Published by Tide-mark Press © 2022

9781631144271 TMP-4271

About Howard Fogg

Howard Lockhart Fogg, Jr. was born in Brooklyn, New York, on April 7, 1917. He came from a family that was interested in trains and at least some of his interest in drawing and painting pictures of trains may be attributed to his grandfather, who was a draftsman for the Boston and Maine Railroad. The Fogg family moved to a suburb of Chicago in 1923, where Fogg senior worked for the Litchfield & Madison Railroad.

In time, Howard followed his father and attended Dartmouth College in New Hampshire, where he studied English literature, created cartoons for the college paper, painted trains, and graduated with a Bachelor of Arts degree in 1938. That fall he enrolled at the Chicago Academy of Fine Arts with the intention of working as a cartoonist. After graduation, several uneventful jobs followed, including work as an apprentice engineer at the Baldwin Locomotive erecting shop until 1941, when Fogg was drafted into the army. The attack on Pearl Harbor prompted Fogg to transfer to the Army Air Corps where he trained as a pilot and received his commission and wings in 1942. Stationed in England, Fogg flew 76 missions escorting heavy bombers, many over Germany, and as a result, he was awarded the Air Medal with three clusters and the Distinguished Flying Cross with one cluster. Howard was discharged from the army as a captain in 1945, certain only that he wanted to be a railroad artist.

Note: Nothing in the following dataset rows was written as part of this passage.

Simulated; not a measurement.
{"formula": "LiCu(SO4)F", "space_group": "C2/c", "property": "band gap", "method": {"name": "HSE06, without phonons or spin–orbit coupling", "program": "dft", "known_error": "In our tests on nine magnetic oxides of copper, HSE06's gap was always wider than the measured one, by 1.4 eV on average."}, "notes": ["Whether the gap is direct is judged in the zone of the magnetic cell, which is twice as large as the crystal's primitive cell and folds its bands.", "Excitations within a partly filled d shell can absorb light far below this gap.", "The remaining notes are on the crystal's structure and ground state.", "r²SCAN can choose the wrong magnetic order, or give one to a crystal that really has none."], "structure": {"cell": {"a": 12.795, "b": 6.103, "c": 10.077, "beta": 117.19}, "sites": [["Li", "8f", 0.0445, 0.2313, 0.4947], ["Cu", "8f", 0.1417, 0.0982, 0.8318], ["S", "8f", 0.1707, 0.412, 0.2923], ["O", "8f", 0.0852, 0.4474, 0.1378], ["O", "8f", 0.1402, 0.2188, 0.3577], ["O", "8f", 0.1759, 0.4023, 0.8907], ["O", "8f", 0.209, 0.1224, 0.6935], ["F", "8f", 0.0275, 0.0866, 0.902]], "relaxed_in": "r²SCAN", "starting_structure": "a calculated one from the Materials Project"}, "values": {"band_gap_eV": 4.36, "gap_type": "indirect, but nearly direct", "least_direct_gap_eV": 4.39, "sizes_of_the_largest_moments_within_atomic_spheres_μB": {"Cu": 0.8}}, "ground_state": {"method": "r²SCAN", "program": "dft", "energy_above_hull_meV_per_atom": 4, "band_gap_eV": 1.61, "magnetic_order": "antiferromagnetic"}, "run_times": {"this_property": ["HSE06 single point with band energies (64 atoms, 12 k-points, bands at 6 k-points, spin-polarised): 3.5 min on 32 vCPUs (AMD EPYC)."]}}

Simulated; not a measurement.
{"formula": "Pb2TmSbO6", "space_group": "C2/c", "property": "Bader charges", "method": {"name": "r²SCAN, with Bader's analysis of the density", "program": "our DFT code", "known_error": "In our tests on ten compounds of lanthanides with 4f in the core, our DFT code's charge on the lanthanide was 0.03 to 0.08 e higher than VASP's, and no other element's differed by more."}, "notes": ["A Bader charge is not an oxidation state: in a salt it's usually smaller, and in an alloy it also counts how the atoms share the space.", "Our own script averages the atoms' charges, and gives any maximum of the density on a bond between two like atoms of a non-metal or metalloid to those atoms.", "The values leave out spin–orbit coupling.", "The remaining notes are on the crystal's structure and ground state.", "Tm is calculated as trivalent, with its 4f electrons held in the core, so their moment and levels are left out. Its PAW file is pslibrary's, regenerated with an added f projector that was set by agreement with VASP.", "Tm's empty 4f level may really lie below the conduction band, and narrow the gap.", "The gap in r²SCAN is usually too narrow, unless a real 4f level lies inside it.", "With spin–orbit coupling a gap in r²SCAN is usually too narrow, so it needn't be nearer the real one than the gap without.", "The ground state's values with spin–orbit coupling are our DFT code's without it, plus the changes that VASP finds in r²SCAN, since our DFT code can't add it with our PAW files that hold 4f electrons in the core."], "caution": "The crystal's structure or ground state is in some doubt; see the notes after the results.", "values": {"mean_charges_e": {"Pb": 1.38, "Tm": 2.22, "Sb": 3.07, "O": -1.34}, "mean_basin_volumes_Å3": {"Pb": 20.7, "Tm": 11.9, "Sb": 8.8, "O": 13.2}}, "structure": {"cell": {"a": 10.132, "b": 5.83, "c": 10.116, "beta": 108.8}, "sites": [["Pb", "8f", 0.1313, 0.2153, 0.628], ["Tm", "4e", 0, 0.2529, 0.25], ["Sb", "4c", 0.25, 0.25, 0], ["O", "8f", 0.1014, 0.2089, 0.0884], ["O", "8f", 0.1462, 0.0315, 0.8521], ["O", "8f", 0.1535, 0.488, 0.381]], "relaxed_in": "r²SCAN", "starting_structure": "a calculated one from the Materials Project"}, "ground_state": {"method": "r²SCAN", "program": "our DFT code", "energy_above_hull_meV_per_atom": 18, "magnetic_order_without_4f_moments": "none"}, "notes_on_the_results": {"notes": ["The remaining notes are on the crystal's structure and ground state.", "The ground state's band edges weren't searched for again with spin–orbit coupling, so its gap with that may be too wide."]}, "run_times": {"this_property": ["Our DFT code, r²SCAN single point with Bader charges (20 atoms, 160 k-points): 16 s on 16 vCPUs (AMD EPYC)."]}}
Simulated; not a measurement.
{"formula": "Sr2ZnTaO6", "space_group": "P2_1/c", "property": "Bader charges", "method": {"name": "r²SCAN, with Bader's analysis of the density", "program": "our DFT code", "known_error": "In our tests on over 100 crystals, our DFT code's and VASP's mean charges of an element differed by 0.01 e in the median, and by about 0.3 e at most, in perchlorates, where our DFT code's match a calculation with all the electrons."}, "notes": ["A Bader charge is not an oxidation state: in a salt it's usually smaller, and in an alloy it also counts how the atoms share the space.", "Our own script averages the atoms' charges, and gives any maximum of the density on a bond between two like atoms of a non-metal or metalloid to those atoms.", "Electrons between the atoms, as in an electride, count as an atom's unless the density has a maximum there.", "The values leave out spin–orbit coupling.", "The remaining notes are on the crystal's structure and ground state.", "r²SCAN can give a metal moments that are too large, or that the real one lacks, and can choose the wrong order."], "caution": "The crystal's structure or ground state is in some doubt; see the notes after the results.", "values": {"mean_charges_e": {"Sr": 1.64, "Zn": 1.49, "Ta": 2.93, "O": -1.28}, "mean_basin_volumes_Å3": {"Sr": 15.8, "Zn": 7.9, "Ta": 8.8, "O": 12.9}}, "structure": {"cell": {"a": 5.648, "b": 5.616, "c": 9.748, "beta": 125.39}, "sites": [["Sr", "4e", 0.2468, 0.0138, 0.7493], ["Zn", "2a", 0, 0, 0], ["Ta", "2d", 0.5, 0, 0.5], ["O", "4e", 0.209, 0.2261, 0.4741], ["O", "4e", 0.2486, 0.7339, 0.4738], ["O", "4e", 0.3044, 0.005, 0.2542]], "relaxed_in": "r²SCAN", "starting_structure": "a calculated one from the Alexandria database"}, "ground_state": {"method": "r²SCAN", "program": "our DFT code", "energy_above_hull_meV_per_atom": 69, "magnetic_order": "ferromagnetic"}, "notes_on_the_results": {"notes": ["The remaining notes are on the crystal's structure and ground state.", "The crystal's carriers and moments are those of holes in its anions' p bands. A functional without exact exchange spreads such holes too far, and so can a hybrid on the same symmetric structure. A real crystal would probably trap them, on single anions or in bonds between two, and not be a magnetic metal."]}, "run_times": {"this_property": ["Our DFT code, r²SCAN single point with Bader charges (20 atoms, 350 k-points, spin-polarised): 69 s on 16 vCPUs (AMD EPYC)."]}}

In 1946, Fogg was fortunate to meet with Duncan Fraser, the president of American Locomotive Co. (ALCO) in New York. Impressed by Fogg’s work, Fraser hired the young artist to paint locomotives in the color schemes of the railroads that were receiving new engines. His work for ALCO brought Fogg into contact with Lucius Beebe, an author who began commissioning and reproducing Fogg paintings in a variety of railroading books. Fogg also met John Walker Barriger III, an expert in rescuing struggling rail lines. As Barriger moved from line to line, he commissioned Fogg paintings to help promote each railroad. Fogg’s reputation as a painter began to grow.

In 1943, Fogg had married his college sweetheart, Margot Dethier, and the couple was able to buy their first house in Basking Ridge, New Jersey, in 1947. The Foggs had friends in Colorado and, after visiting for several summers, they moved to Boulder in 1955. Fogg set up his studio there and continued to work for ALCO, although his long-term agreement with the company ended in 1957. Thereafter, Fogg worked as a freelance painter. As his reputation grew, Fogg found that his paintings
were in such demand that he had a backlog of orders that would require several years to fulfill.

During the course of his long career as an artist, Howard Fogg completed more than 1,200 paintings, most in watercolor, although some 200 were in oil. As a young artist, he once completed 45 watercolors in one year. As a freelance painter, he often needed about two weeks to complete one work, while late in his career each painting took about six weeks to complete.